> _WHAT IS EXPECTED_
List every series that the article on the fall TV season links to the years 2004, 2005 and 2009.

> _STUDY TEXT_
+++
4. Will this be the season of multi-camera sitcoms?
TV critics like to come up with a “story” for every fall season. In 2004, Desperate Housewives and Lost spoke of the resurgence of ABC. In 2005, Everybody Hates Chris, My Name Is Earl, and How I Met Your Mother inspired talk about the return of comedy, a theme that returned as recently as 2009 with Modern Family and Community. This year could turn into the autumn of the multi-camera sitcom, if everything plays out just right. NBC’s new John Mulaney project and CBS’ Will Arnett vehicle (written by Greg Garcia and co-starring Margo Martindale and Beau Bridges) are both multi-camera, and the word out of pilot tapings suggests they might be the strongest multi-cams in years. Toss in Anna Faris—an actress known for garnering warm critical notices—in Mom, and we lazy hacks might spin this into a theme.
5. Has The CW abandoned reruns entirely?
The CW ridded itself of long-running shows Gossip Girl and 90210 and canceled insta-flop Emily Owens, M.D., but other than that, it picked up every other series in contention for next season, including the low-rated Carrie Diaries. Then it picked up five new dramas as well. And all this on a network that only programs 10 hours per week (and usually nine, since Friday nights are often signed over to reruns). The CW often behaves like the TV network that TV fans say they want—planned endings for its shows, more focus on online buzz than actual numbers—and it seems as if it might be trying to find a way to go with as few reruns as possible, programming new episodes straight through the season and maybe even into 2014. Is that even possible? We’ll find out next Thursday.
6. Where will ABC put Agents Of S.H.I.E.L.D.?
ABC’s got a great opportunity with its new Marvel-inspired, Joss Whedon-created series, a spinoff of The Avengers that will help fill in the backstory of the film studio’s so-called “Phase 2.” Since Monday Night Football left the network, it’s had a harder and harder time finding much-in-demand male viewers. This new project seems destined help in that area, and I’m hoping ABC builds out Tuesday nights—which are surprisingly weak—with the new show, rather than sticking it on Thursdays, where it will lead into Grey’s Anatomy, a show with which it seems highly incompatible.
+++
> _INFORMATION SHOWN_
Calculated properties

cubic cadmium oxide (CdO) (Pm-3n) was studied in r²SCAN+D3(BJ)-ATM, where its calculated smallest direct gap equals 0.592 eV. As measured, CdO (phase not stated) has a smallest direct gap of 2.28 eV (100 K, thermoreflectance).
trigonal BaMnWO6 (P312) (+2% strain along [11-20], no Poisson relaxation) was studied in evGW@r²SCAN, where its calculated band gap equals 4.5 eV.
Ca2LaTaO6 (C2/m) (+1.12% shear strain between [100] and [010]) was studied in r²SCAN+D3(BJ)+SOC, where its energy relative to the unstrained cell equals 0.093 meV/atom and its shear stress equals 0.188 GPa.
monoclinic CaMg3Se4 (Cm) (-1.2% uniaxial deformation along [010]) was studied in DFT-PBEsol (remark: without LO-TO splitting), where its top optical phonon equals 301 cm-1.
Within DFT (r2SCAN), ScInS2 (P63/mmc) (-4.5% biaxial strain in the (0001) plane) is found to have a volume of 21 Å³/atom.
Within TASK, CsLuO2 (P63/mmc) is found to have a hole mass (harmonic mean over directions) of 1.349 m_e.
orthorhombic Ga3AlNAs3 (Pmm2) was studied in DFT (r2SCAN), where its energy of formation equals -0.4 eV/atom.
rhombohedral In3Al2P4Sb (R3m) was studied in r²SCAN+rVV10, where its hole mass (harmonic mean over directions) equals 0.268 m_e.
Within DFT (r2SCAN), Ni2SiO4 (Fd-3m) (+1.5% biaxial strain in the (111) plane) is found to have a largest spin moment on one atom of 1.685 μB, an energy relative to the unstrained cell of 4.925 meV/atom and a mean in-plane stress, positive in tension of 5.581 GPa. In the lab, Ni2SiO4 (Pnma) shows an ordered moment of 2.08 μB (for Ni, the larger of two sites' moments, at 2 K, by neutron diffraction, on a powder).
Within DFT (r2SCAN), Ru2CoAl4 (R-3m) (-2% uniaxial strain along [11-20]) (remark: without LO-TO splitting) is found to have a top optical phonon of 368 cm-1.
tetragonal Co2NbSi2 (I4/mmm) was studied in DFT-PBEsol (remark: without LO-TO splitting), where its top optical phonon equals 563 cm-1.
Within hybrid DFT (HSE06), rhombohedral MnCo4Ga3 (R-3m) (remark: doubtful) is found to have an energy of formation of -0.2 eV/atom.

Formula  Case  Functional  Remark  Cation ⟨q_Bader⟩ in cation layer 1 [e]  Cation ⟨q_Bader⟩ in cation layer 2 [e]  Cation ⟨q_Bader⟩ in cation layer 3 [e]  Cation ⟨q_Bader⟩ in cation layer 4 [e]  Cation ⟨q_Bader⟩ in cation layer 5 [e]  Cation ⟨q_Bader⟩ in cation layer 6 [e]
short-circuited Ru(0001)/Hf0.5Zr0.5O2(111)/Ru(0001) capacitor with a polar Pca2_1 film  6 cation planes thick, ordered alloy, at +1% biaxial strain, hcp Ru strained to fit the film, abrupt single-domain model, polarization counted from cubic fluorite, planes counted from the interface that the polarization points away from  r²SCAN+rVV10  not checked against measurements  2.57  2.67  2.68  2.68  2.67  2.52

Calculated properties

Q: What does PBEsol give for a (010) film of Au$_5$Cu (about 8 Å thick ({11-20} on the underlying hexagonal axes), with Ag for the outermost Au)?
A: The WF is 4.39 eV.

Q: What does HISS give for a CaCo$_4$In$_6$(001) slab (space group I-42m) (4.8 Å film) (remark: doubtful)?
A: The WF is 4.10 eV.

Task: estimate the vdW-DF2 result for a (10-10) film of Ta$_2$Fe$_3$Co (about 12 Å thick (on the ordered crystal's own axes)).
Answer: WF 4.59 eV

Task: estimate the r2SCAN+SOC result for a Ti$_5$In(10-10) slab (space group P-62m) (8.7 Å film).
Answer: WF 3.10 eV

Task: estimate the AM05 result for a CoGa$_2$(010) slab (space group Fddd) (4.3 Å film).
Answer: WF 4.28 eV

Q: What does HSE06 give for a Hf$_3$PtAl$_3$Ge$_2$(10-10) slab (space group P-62m) (5.9 Å film)?
A: The WF is 3.55 eV.

Q: What does r2SCAN+SOC give for a Hf$_2$ZrRhAu$_2$Al$_3$(010) slab (space group Amm2) (11.6 Å film)?
A: The WF is 3.72 eV.

Q: What does HSE06 give for the (110) surface of TiNi4Al5 (space group P4/mmm) (8.0 Å film)?
A: The WF is 4.64 eV.

Task: estimate the r2SCAN result for a (110) film of MgZrAg (about 12 Å thick (on the ordered crystal's own axes), with Cu for the outermost Ag) (remark: doubtful).
Answer: WF 3.91 eV

Q: What does PBEsol give for a ScMnSi(100) slab (space group P4/nmm) (9.4 Å film)?
A: The WF is 3.99 eV.

Task: estimate the PBEsol result for the (110) surface of Fe4PdNi5 (space group Pmmm) (4.1 Å film).
Answer: WF 4.99 eV

Task: estimate the PBEsol result for a (10-10) film of Pd$_2$Ga$_2$Al (about 11 Å thick (on the ordered crystal's own axes), with Sn for the outermost Ga).
Answer: WF 4.53 eV

Q: What does AM05 give for an AuCrTe$_2$(11-20) slab (space group R-3m) (5.9 Å film)?
A: The WF is 4.79 eV.

Q: What does vdW-DF3-opt2 give for a MgY$_2$S$_3$(110) slab (space group I4/mmm) (10.7 Å film)?
A: The WF is 2.75 eV.

Task: estimate the HSE06 result for a Pd$_3$AgTe(010) slab (space group P2$_1$/m) (7.1 Å film).
Answer: WF 4.83 eV

Q: What does r2SCAN+SOC give for a Pt$_7$Cu$_4$(010) slab (space group P-1) (9.2 Å film)?
A: The WF is 5.10 eV.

| Formula | Symmetry | Theory | Result |
|---|---|---|---|
| Pt₆PbSi₂ | P6̄, no. 174 | DFT (PBE) | DOS within ~0.2 eV of E_F 0.200 states/eV per atom |
| Bi₂PbSnO₆ | R3̄, no. 148 | SevenNet-l3i5 (machine-learned potential) | C44 28.97 GPa; Poisson's ratio (Hill) 0.298; isotropic aggregate V_P 3.500 km s⁻¹; transverse elastic wave velocity in the polycrystal 1.877 km s⁻¹; Debye temperature (elastic) 242.9 K |
| NbZrN₂ | P6̄m2, no. 187 | DFT (PBE) | volume per atom 11.5 Å^3/atom |
| NbRu2IrO8 | Cmm2 | SevenNet-l3i5 (machine-learned potential) | volume per atom 11.2 Å^3/atom |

HSE12 predicts that the BiAu₂Y₂ (100) surface (space group P4/mbm, tetragonal) (11.8 Å thick film) has a density of states within about 0.2 eV of the Fermi level of 0.506 states/eV per atom.
DFT-LDA predicts that the AgTiZr (101) surface (space group P4/nmm, tetragonal) (9.7 Å thick film) has a density of states within about 0.2 eV of the Fermi level of 1.320 states/eV per atom.
DFT-LDA gives Zr2MoGe6 (space group C222) a density of states within about 0.2 eV of the Fermi level of 0.290 states/eV per atom.
r2SCAN+SOC predicts that the Ga₃RhLa (100) surface (space group I4mm, tetragonal) (4.3 Å thick film) has a density of states within about 0.2 eV of the Fermi level of 0.961 states/eV per atom.
DFT (r2SCAN) predicts that the (100) surface of LaZnAl (space group Imm2) (9.2 Å film) has a density of states within about 0.2 eV of the Fermi level of 0.650 states/eV per atom.
r2SCAN+SOC gives BaY4In5 (space group P4/mmm) (remark: doubtful) a density of states within about 0.2 eV of the Fermi level of 0.520 states/eV per atom.
DFT (PBEsol) predicts that the (010) surface of HfTaNiSi2 (space group C2/m) (3.8 Å film) has a density of states within about 0.2 eV of the Fermi level of 0.594 states/eV per atom.
DFT (PBEsol) predicts that the PtCaSi (010) surface (space group Pnma, orthorhombic) (6.5 Å thick film) has a density of states within about 0.2 eV of the Fermi level of 0.475 states/eV per atom.
r2SCAN+SOC predicts that the TaZrC (110) surface (space group C2/m, monoclinic) (6.1 Å thick film) has a density of states within about 0.2 eV of the Fermi level of 0.855 states/eV per atom.
r2SCAN+rVV10 gives the CoRuLaB₂ (100) surface (space group I4̄m2, tetragonal) (7.5 Å thick film) a density of states within about 0.2 eV of the Fermi level of 0.488 states/eV per atom.
r2SCAN+SOC gives the InPd₂ (010) surface (space group Pnma, orthorhombic) (4.2 Å thick film) (remark: doubtful: the cells may differ in a second way, such as a distortion that only some of them made, so their differences needn't come from the stated change) a density of states within about 0.2 eV of the Fermi level of 0.454 states/eV per atom.
rVV10 predicts that a sheet of Mo3Re2S10 (space group Cm) (2 layers) has a density of states within about 0.2 eV of the Fermi level of 0.327 states/eV per atom.
DFT (PBEsol) predicts that the (100) surface of ZrTaSi (space group P4/nmm) (5.7 Å film) has a density of states within about 0.2 eV of the Fermi level of 1.128 states/eV per atom.
GAM gives the YSrO (110) surface (space group C2/m, monoclinic) (7.8 Å thick film) a density of states within about 0.2 eV of the Fermi level of 0.910 states/eV per atom.
DFT (PBEsol) gives the Ag₆La₅Sr (100) surface (space group Cmmm, orthorhombic) (8.0 Å thick film) a density of states within about 0.2 eV of the Fermi level of 1.042 states/eV per atom.
TASK gives the PtV₇ (100) surface (space group I4/mmm, tetragonal) (4.2 Å thick film) a density of states within about 0.2 eV of the Fermi level of 1.410 states/eV per atom.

Computed values

[DFT (LDA)] SnO, 2D sheet: wavenumber of the lowest-lying optical phonon at the Brillouin zone centre (negative if imaginary) = 112.6 cm⁻¹
[PET-OMat-S (machine-learned potential)] InAlAsSb [#25], lattice fixed to that of GaAlAsSb: K0 = 76 GPa
[DFT (PBEsol)] LaSc2S4Cl [P4/mmm]: computed Eg = 0.68 eV
[DFT (PBE)] Nb₂C [#164], at a pressure of 6 GPa: DOS within ~0.2 eV of EF = 0.458 states/eV per atom, Fermi velocity averaged over the Fermi surface = 3.019 10⁵ m/s, intraband plasma frequency ωp (E ∥ ab) = 3.076 eV, direction-averaged ρλ = 20.60 10⁻¹⁶ Ω m², resistivity–mean free path product in the basal plane = 20.78 10⁻¹⁶ Ω m², product of resistivity and electron mean free path along the c direction = 20.25 10⁻¹⁶ Ω m²
[DFT (PBEsol)] NbFeCo3Cu3 [P-4m2], -1.2% uniaxial strain along [001]: volume per atom = 11.5 Å³/atom
[PET-OMat-S (machine-learned potential)] YSc2GaN4 [I4/mmm]: K0 = 176 GPa
[DFT (PBEsol)] Cd₄ZnHgTe₆ [#6], +2.25% uniaxial deformation along [010], cell otherwise fixed: strain energy = 3.271 meV per atom, uniaxial stress σ (positive in tension) = 1.423 GPa
[DFT (LDA)] Hf₂ZrTiO₈ [#25]: computed minimum vertical band gap = 2.301 eV
[DFT (PBE)] La₂Pb [#194]: volume per atom = 33.3 Å³/atom
[RPBE+D3] KNaH₂ [#123], shear strain of +4.5% between the [110] and [001] directions: wavenumber of the lowest-lying optical phonon at the Brillouin zone centre (negative if imaginary) = -149.6 cm⁻¹
[GLLB-SC] Pb₄SSe₃ [#25] (remark: doubtful): conduction-band effective mass = 0.19 m_e
[DFT (r2SCAN)] GeSi₃ [#10], +1.6% biaxial strain parallel to (001) (remark: without LO-TO splitting): highest-frequency Γ mode without LO–TO splitting = 494 cm⁻¹; vs lab value: Si0.75Ge0.25 (diamond-type random alloy, Fd-3m): highest zone-centre phonon 502 cm⁻¹ (film, 300 K, Raman scattering)
[DFT (PBE)] rhombohedral LaFeO3 [R-3c]: density = 6.853 g/cc, average nearest-neighbor distance = 2.067 Å, cell length a = 5.535 Å, c-axis length = 13.30 Å, mean bond length between the Fe site and its 6 nearest neighbours = 1.969 Å; vs lab value: LaFeO3 (orthorhombic perovskite, Pbnm, Pnma): density 6.705 g/cm³ (powder, XRD Rietveld refinement)
[MACE-MPA-0 (machine-learned potential)] CuSn₄ [#68], -1.5% biaxial strain parallel to (010): strain energy = 2.723 meV per atom, ⟨σ∥⟩ (tension positive) = -1.198 GPa
[DFT (PBEsol)] WReO₆, 2D sheet (remark: doubtful): DOS within ~0.2 eV of EF = 0.270 states/eV per atom
[DFT (PBEsol)] NaBiZr2O6 [R3], -1% biaxial strain in the (10-10) plane: ε(0) = 32.7
[PET-MAD-S 1.6 (machine-learned potential)] MgCdSnGeO₆ [#146], uniaxially strained by -2% along [11̄00]: strain energy = 3.777 meV per atom, uniaxial stress σ (positive in tension) = -5.504 GPa
[DFT (LDA)] Ca₆SiGeN₂ [#225]: Poisson's ratio (Voigt–Reuss–Hill average) = 0.231, aggregate compressional wave velocity VP = 6.530 km/s, transverse wave speed cT in a polycrystalline solid = 3.862 km/s, θD from elastic constants = 464.2 K
[DFT (PBEsol)] Ta2AsP [P-6m2]: formation enthalpy = -0.81 eV per atom
[r2SCAN+rVV10+SOC] Ga2AlN3 [Imm2]: volume per atom = 11.0 Å³/atom
[hybrid DFT (HSE06)] 2H-CuAlO₂ [#194]: computed minimum vertical band gap = 4.066 eV
[PET-MAD-S 1.6 (machine-learned potential)] LiInTe2 [P3m1], +0.75% biaxial strain in the (0001) plane: volume per atom = 33.2 Å³/atom
[DFT (PBE)] ilmenite-type MgGeO₃ [#148]: volume per atom = 10.1 Å³/atom; vs lab value: volume 9.67 Å³/atom (diffraction)
[DFT (r2SCAN)] Hf₂TiNiSi₄ [#6]: cell length a = 4.967 Å, b = 3.719 Å, c-axis length = 6.914 Å, density = 7.585 g/cc, average nearest-neighbor distance = 2.449 Å, lattice parameter β (conventional cell) = 99.20 degrees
+++
> _WRITTEN REPLY_
Desperate Housewives, Lost, Everybody Hates Chris, My Name Is Earl, How I Met Your Mother, Modern Family, Community